Craft a male character that makes readers swoon.
It’s unthinkable to write a successful romance novel or romantic story arc of any kind without a stormy, steamy romance hero. The plot may be fascinating and the writing style accomplished, but if the male lead doesn’t give me heart palpitations the book is a flop.

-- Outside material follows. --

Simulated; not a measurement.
{"material": "amorphous SiO₂/largely crystalline HfO₂ with an oxide layer of 75% Ca and 25% Zr", "family": "dipole layers between amorphous silica and largely crystalline hafnia", "design": {"dopant": "Ca", "codopant": "Zr", "share": 25}, "added_cations_1e14_per_cm2": {"Ca": 5.44, "Zr": 1.81}, "method": "Learned potentials made this structure. NEP89 quenched the two films, and PET-MAD relaxed them, and then, with every mass set to 25 u, melted the middle of the stack at 5000 K, held it at 3200 K for 4.5 ps, cooled it to 1400 K in 9 ps and then to 100 K, and relaxed it. r²SCAN at 500 eV (PAW, Γ point, dipole correction) then relaxed it for up to 12 steps, towards 0.12 eV/Å. Atoms tagged 0 stayed where the potentials put them, and those tagged 2 moved as one body. The undoped stacks' and crystalline oxides' values were calculated beforehand in the DFT code, with the same PAW files. A threshold shift is the vacuum step of a blank, which is the same stack with a layer of HfO₂, less this stack's.", "check_against_measurements": "This method missed its check: for six elements, differences between mean shifts were 0.32 V off, where 0.25 was allowed and predicting no change gives 0.44. That supports a large change's direction, and not its size. The other quantities are unchecked. No measured shift was compared for Ca. No measured shift was compared for Zr.", "limits": "There is no silicon channel, gate metal or fixed charge, and the layer was put at the interface by hand. The potentials have no explicit long-range electrostatics. PET-MAD's energies favour large dipoles more than r²SCAN's do, so it probably exaggerates differences between layers. The slab's free faces can set its gap. The melt's height is fixed by an assumed volume for each oxide, which the added thickness mostly repeats.", "note": "This is one small glass. Its step scatters from glass to glass by 0.6 to 1.2 V, depending on the layer, so only the mean of many is a prediction. A state's shares are as the DFT code divides it among the atoms, and another division would give other shares.", "zero_of_the_shifts": "The blank only adds HfO₂ to HfO₂, which should shift nothing, yet its vacuum step lies 0.26 ± 0.05 V from that of the stack with no layer, for an unknown cause. So the zero of these shifts is unsure by about that much, and those from the blank were mostly more negative than the measured ones.", "threshold_shift_of_all_cells_V": {"mean": -0.646, "standard_error": 0.07, "cells": 127, "mean_from_the_stack_with_no_layer": -0.382}, "r2SCAN": {"vacuum_step_hafnia_less_silica_eV": -0.417, "slab_gap_eV": 4.122, "highest_filled_state_shares": {"O": 0.95, "Si": 0.0, "Hf": 0.05, "Ca": 0.0, "Zr": 0.0}, "lowest_empty_state_shares": {"O": 0.37, "Si": 0.0, "Hf": 0.31, "Ca": 0.01, "Zr": 0.31}, "threshold_shift_V": -0.317, "largest_force_left_eV_per_angstrom": 0.074, "dopants": {"Ca": {"effective_coordination_number": 4.9, "oxygen_bond_angstrom": 2.336, "share_of_its_oxygens_on_Si": 0.46, "share_of_its_oxygens_on_Hf": 0.62}, "Zr": {"effective_coordination_number": 5.23, "oxygen_bond_angstrom": 2.098, "share_of_its_oxygens_on_Si": 0.17, "share_of_its_oxygens_on_Hf": 0.83}}, "Si_O_Si_bridges": 43, "oxygens_on_one_Si": 10, "O_O_bonds": 0}, "structure_from_the_learned_potentials": {"cell_angstrom": [10.5, 10.5, 29.0], "elements": "O O Si O O O O O O O Si O O O Si Si O O Si Si O O Si Si O O Si O Si Si O Si Si Si Si Si O Si Si O Si O Si O O O O O Si O O O O O O Si O O O O O O O Si O O Si O O O O O O Hf Hf Hf O O O Hf O O O O O Hf O O O Hf Hf Hf O O O Hf O O O O O Hf O O O O O O O Hf O O O O Hf O Hf O O Hf Hf O O O Hf O O O O O Hf O Hf Hf Hf Hf O Hf O O O Hf O Hf O Ca O Ca O Ca Ca O Ca Zr O O Zr Ca O O O O", "tags": "101000101101001011110110100000111000111111111010111100001000001000010111221122212111221111121222212112122121221211111212211122222221111211122221111111111111111111", "positions_angstrom": [[8.426, 8.913, 10.143], [10.096, 2.97, 6.253], [1.185, 9.7, 11.483], [10.276, 7.886, 8.376], [8.275, 9.634, 7.733], [0.673, 5.413, 7.494], [8.227, 4.638, 10.659], [6.567, 9.819, 5.588], [1.147, 6.288, 9.975], [9.106, 1.047, 15.188], [7.968, 6.648, 6.602], [6.63, 5.98, 13.363], [10.433, 0.871, 7.797], [6.603, 4.826, 8.594], [6.469, 7.148, 12.219], [10.237, 1.318, 6.242], [4.331, 3.102, 13.425], [1.124, 0.422, 12.487], [7.847, 1.606, 11.962], [2.26, 5.412, 10.826], [8.426, 7.992, 5.746], [3.651, 2.21, 11.24], [6.198, 5.789, 14.941], [3.906, 7.888, 8.152], [3.514, 6.414, 11.13], [9.047, 0.356, 5.618], [1.273, 0.52, 8.628], [5.052, 3.951, 6.772], [8.095, 9.594, 6.12], [8.754, 8.41, 8.684], [5.638, 3.989, 11.072], [3.834, 7.994, 11.156], [3.11, 2.71, 9.783], [2.573, 0.771, 6.088], [4.541, 2.48, 7.223], [5.128, 10.182, 6.253], [2.533, 8.802, 11.701], [9.038, 2.535, 14.64], [8.725, 9.099, 11.688], [7.812, 8.036, 12.482], [6.695, 4.934, 10.23], [5.124, 8.093, 12.177], [5.03, 2.778, 12.004], [2.752, 4.268, 9.797], [1.974, 4.847, 12.311], [2.347, 10.496, 7.524], [8.43, 2.581, 13.12], [4.578, 6.407, 8.003], [9.316, 3.458, 10.263], [0.013, 3.57, 11.295], [6.456, 6.451, 10.76], [8.435, 2.068, 10.523], [7.896, 7.128, 8.171], [5.435, 1.147, 6.935], [3.135, 2.264, 6.427], [9.962, 4.317, 7.215], [8.366, 0.073, 12.251], [4.354, 2.448, 8.829], [2.32, 7.533, 7.913], [6.473, 6.124, 6.245], [8.878, 5.3, 6.492], [1.109, 0.936, 5.408], [4.142, 8.491, 9.645], [0.96, 6.769, 8.388], [9.624, 3.639, 8.662], [4.681, 8.892, 7.138], [5.628, 5.337, 7.395], [1.821, 1.868, 9.342], [3.78, 10.468, 5.329], [10.317, 8.81, 11.967], [6.219, 1.659, 12.041], [1.017, 10.0, 9.874], [5.719, 5.811, 21.661], [6.973, 2.309, 23.242], [8.342, 4.116, 17.477], [3.314, 4.509, 18.453], [8.442, 5.813, 21.847], [5.719, 2.31, 21.66], [5.681, 0.56, 23.617], [2.933, 7.918, 18.795], [5.68, 7.566, 23.616], [8.927, 2.336, 18.043], [1.507, 9.351, 15.434], [9.874, 0.561, 20.041], [0.427, 4.062, 23.608], [9.558, 7.562, 22.135], [2.556, 2.014, 15.324], [10.319, 4.644, 17.316], [2.84, 4.386, 16.43], [1.049, 7.536, 15.96], [5.522, 2.259, 19.436], [6.976, 9.308, 23.242], [6.664, 7.783, 18.762], [3.194, 2.312, 21.856], [5.722, 9.307, 21.658], [9.556, 4.061, 22.134], [0.427, 0.561, 23.609], [1.73, 9.469, 18.79], [8.443, 9.311, 21.848], [7.209, 6.167, 16.158], [0.081, 3.2, 14.531], [4.306, 7.564, 22.146], [4.435, 0.584, 20.063], [8.123, 7.56, 23.665], [2.868, 4.062, 23.668], [9.796, 7.471, 20.105], [5.68, 4.064, 23.617], [2.128, 6.139, 19.207], [8.121, 4.062, 23.66], [1.718, 9.31, 23.242], [5.53, 4.387, 15.276], [0.426, 7.561, 23.609], [8.188, 3.543, 15.568], [5.586, 1.22, 15.846], [6.306, 5.828, 19.494], [6.889, 8.804, 16.369], [0.0, 2.324, 19.294], [0.47, 5.806, 21.652], [0.151, 7.341, 17.813], [1.72, 5.809, 23.241], [6.975, 5.812, 23.242], [9.658, 4.07, 20.002], [1.592, 3.673, 18.955], [6.697, 0.678, 18.945], [9.557, 0.562, 22.136], [3.191, 9.314, 21.856], [2.867, 0.562, 23.671], [3.192, 5.813, 21.855], [0.466, 2.31, 21.654], [8.123, 0.56, 23.663], [4.308, 0.562, 22.147], [4.46, 7.722, 20.093], [8.484, 7.688, 17.119], [10.35, 9.237, 19.355], [5.733, 9.524, 19.547], [4.308, 4.064, 22.145], [4.535, 4.129, 20.047], [4.487, 2.705, 15.628], [9.582, 7.951, 15.471], [0.468, 9.307, 21.654], [8.44, 2.311, 21.848], [1.72, 2.311, 23.24], [2.866, 7.562, 23.669], [0.093, 5.732, 19.243], [4.96, 6.877, 15.035], [10.35, 5.106, 13.051], [4.32, 2.706, 17.848], [3.263, 5.507, 14.185], [8.334, 5.946, 18.518], [1.876, 2.435, 12.912], [2.613, 0.156, 16.856], [6.786, 3.917, 18.874], [10.261, 9.928, 14.278], [5.321, 7.711, 16.852], [3.005, 7.498, 16.863], [0.985, 1.629, 17.577], [1.176, 3.207, 16.4], [7.586, 0.515, 16.816], [4.47, 9.259, 17.958], [8.979, 9.442, 17.968], [1.214, 6.154, 14.592], [4.891, 5.971, 18.081]]}, "structure_after_r2SCAN": {"cell_angstrom": [10.5, 10.5, 29.0], "elements": "O O Si O O O O O O O Si O O O Si Si O O Si Si O O Si Si O O Si O Si Si O Si Si Si Si Si O Si Si O Si O Si O O O O O Si O O O O O O Si O O O O O O O Si O O Si O O O O O O Hf Hf Hf O O O Hf O O O O O Hf O O O Hf Hf Hf O O O Hf O O O O O Hf O O O O O O O Hf O O O O Hf O Hf O O Hf Hf O O O Hf O O O O O Hf O Hf Hf Hf Hf O Hf O O O Hf O Hf O Ca O Ca O Ca Ca O Ca Zr O O Zr Ca O O O O", "tags": "101000101101001011110110100000111000111111111010111100001000001000010111221122212111221111121222212112122121221211111212211122222221111211122221111111111111111111", "positions_angstrom": [[8.43, 8.956, 10.124], [10.096, 2.97, 6.253], [1.148, 9.797, 11.486], [10.276, 7.886, 8.376], [8.275, 9.634, 7.733], [0.673, 5.413, 7.494], [8.244, 4.708, 10.64], [6.567, 9.819, 5.588], [1.121, 6.31, 9.978], [8.89, 1.532, 15.111], [7.968, 6.648, 6.602], [6.479, 6.092, 13.269], [10.433, 0.871, 7.797], [6.603, 4.826, 8.594], [6.42, 7.249, 12.126], [10.237, 1.318, 6.242], [4.407, 3.216, 13.355], [1.028, 0.593, 12.378], [7.741, 1.667, 11.849], [2.276, 5.48, 10.813], [8.426, 7.992, 5.746], [3.59, 2.283, 11.228], [5.981, 6.106, 14.827], [3.906, 7.888, 8.152], [3.491, 6.527, 11.112], [9.047, 0.356, 5.618], [1.273, 0.52, 8.628], [5.052, 3.951, 6.772], [8.095, 9.594, 6.12], [8.754, 8.41, 8.684], [5.644, 4.032, 11.02], [3.794, 8.114, 11.13], [3.09, 2.747, 9.757], [2.573, 0.771, 6.088], [4.541, 2.48, 7.223], [5.128, 10.182, 6.253], [2.514, 8.919, 11.725], [8.788, 2.972, 14.456], [8.706, 9.165, 11.67], [7.79, 8.081, 12.425], [6.7, 4.985, 10.217], [5.127, 8.25, 12.064], [5.004, 2.825, 11.933], [2.767, 4.322, 9.792], [1.933, 4.97, 12.296], [2.347, 10.496, 7.524], [8.219, 2.762, 12.937], [4.578, 6.407, 8.003], [9.293, 3.483, 10.248], [-0.001, 3.589, 11.263], [6.445, 6.519, 10.686], [8.381, 2.109, 10.428], [7.896, 7.128, 8.171], [5.435, 1.147, 6.935], [3.135, 2.264, 6.427], [9.962, 4.317, 7.215], [8.32, 0.156, 12.204], [4.354, 2.448, 8.829], [2.32, 7.533, 7.913], [6.473, 6.124, 6.245], [8.878, 5.3, 6.492], [1.109, 0.936, 5.408], [4.092, 8.571, 9.609], [0.96, 6.769, 8.388], [9.624, 3.639, 8.662], [4.681, 8.892, 7.138], [5.628, 5.337, 7.395], [1.81, 1.901, 9.297], [3.78, 10.468, 5.329], [10.291, 8.904, 11.964], [6.118, 1.627, 11.876], [1.017, 10.006, 9.86], [5.378, 6.416, 21.397], [6.633, 2.914, 22.978], [8.03, 4.724, 17.18], [3.007, 4.992, 18.163], [8.101, 6.418, 21.584], [5.379, 2.914, 21.396], [5.341, 1.165, 23.353], [2.64, 8.311, 18.455], [5.339, 8.171, 23.353], [8.559, 2.923, 17.795], [1.22, 9.828, 15.254], [9.536, 1.135, 19.786], [0.086, 4.666, 23.345], [9.217, 8.166, 21.872], [2.294, 2.433, 15.18], [10.014, 5.15, 17.064], [2.49, 4.871, 16.177], [0.751, 8.001, 15.668], [5.259, 2.823, 19.206], [6.635, 9.912, 22.978], [6.331, 8.335, 18.488], [2.853, 2.917, 21.593], [5.382, 9.911, 21.395], [9.216, 4.666, 21.87], [0.087, 1.165, 23.346], [1.491, 9.893, 18.579], [8.103, 9.915, 21.585], [7.007, 6.541, 16.012], [-0.181, 3.634, 14.339], [3.965, 8.169, 21.883], [4.098, 1.175, 19.783], [7.783, 8.164, 23.402], [2.528, 4.666, 23.405], [9.477, 8.099, 19.839], [5.34, 4.668, 23.354], [1.789, 6.571, 18.932], [7.78, 4.666, 23.397], [1.378, 9.915, 22.978], [5.188, 4.816, 15.29], [0.086, 8.166, 23.346], [7.897, 4.046, 15.257], [5.326, 1.569, 15.78], [5.956, 6.39, 19.25], [6.652, 9.279, 16.08], [-0.357, 2.878, 19.027], [0.129, 6.41, 21.389], [-0.121, 7.847, 17.534], [1.379, 6.414, 22.977], [6.635, 6.416, 22.978], [9.391, 4.648, 19.753], [1.343, 4.022, 18.554], [6.395, 1.202, 18.764], [9.216, 1.167, 21.872], [2.851, 9.918, 21.593], [2.527, 1.167, 23.408], [2.852, 6.418, 21.591], [0.126, 2.914, 21.391], [7.782, 1.165, 23.4], [3.967, 1.167, 21.884], [4.103, 8.301, 19.832], [8.231, 8.223, 16.895], [10.099, 9.842, 19.119], [5.34, 10.084, 19.289], [3.968, 4.668, 21.881], [4.234, 4.714, 19.786], [4.255, 3.04, 15.451], [9.29, 8.443, 15.218], [0.128, 9.911, 21.391], [8.099, 2.915, 21.584], [1.38, 2.916, 22.977], [2.525, 8.166, 23.406], [-0.28, 6.352, 19.021], [4.831, 7.288, 14.789], [10.244, 5.444, 12.788], [4.055, 3.218, 17.629], [3.006, 5.979, 14.177], [8.079, 6.518, 18.307], [1.681, 2.659, 12.816], [2.305, 0.618, 16.697], [6.477, 4.517, 18.607], [9.979, 10.42, 14.143], [5.068, 8.252, 16.566], [2.706, 7.904, 16.511], [0.571, 2.012, 17.346], [0.875, 3.635, 16.241], [7.355, 1.029, 16.677], [4.133, 9.742, 17.653], [8.731, 9.969, 17.718], [0.948, 6.696, 14.223], [4.531, 6.557, 17.843]]}, "run_times": ["melt and quench of 2 cells with the learned potential PET-MAD, 64 runs (162 atoms): 1,955 to 5,903 s each on 4 vCPUs (AMD EPYC, Intel Xeon).", "r²SCAN relaxation, 127 runs (162 atoms): 81 to 926 s each on 16 vCPUs (AMD EPYC, Intel Xeon).", "HSE06 single point, 4 runs (162 atoms): 489 to 983 s each on 16 vCPUs (AMD EPYC, Intel Xeon)."]}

Last week, I urged our Facebook followers to pick the best romance hero in fiction. There were representatives from different genres—urban fantasy (Jericho Barrons), contemporary romance (Gideon Cross and Christian Grey), paranormal romance (Zsadist and Edward Cullen), and even classic literature (Mr. Darcy). The majority of you voted for (who else?) Mr. Darcy. Austen’s legendary hero just turned 200 years—Pride and Prejudice was published on January 28, 1813—so I was surprised when he so unabashedly overtook modern-day heartthrobs like Christian Gray and Edward Cullen.
Why is Mr. Darcy, who we never even see plant a kiss on Elizabeth’s lips, so universally loved? What makes a successful romance hero?
While there are nuances, there are three main characteristics great romance protagonists share with Darcy :
(Warning: Spoilers to Pride and Prejudice ahead.)
A truly great romance hero is not out to please anybody. He tends to be brusque and unpleasant—deeply flawed. Look at Edward Cullen from Twilight or Christian Grey from 50 Shades of Grey. Like Book Country member Danielle Bowers hilariously noted, “Christian Grey has more issues than National Geographic Magazine.”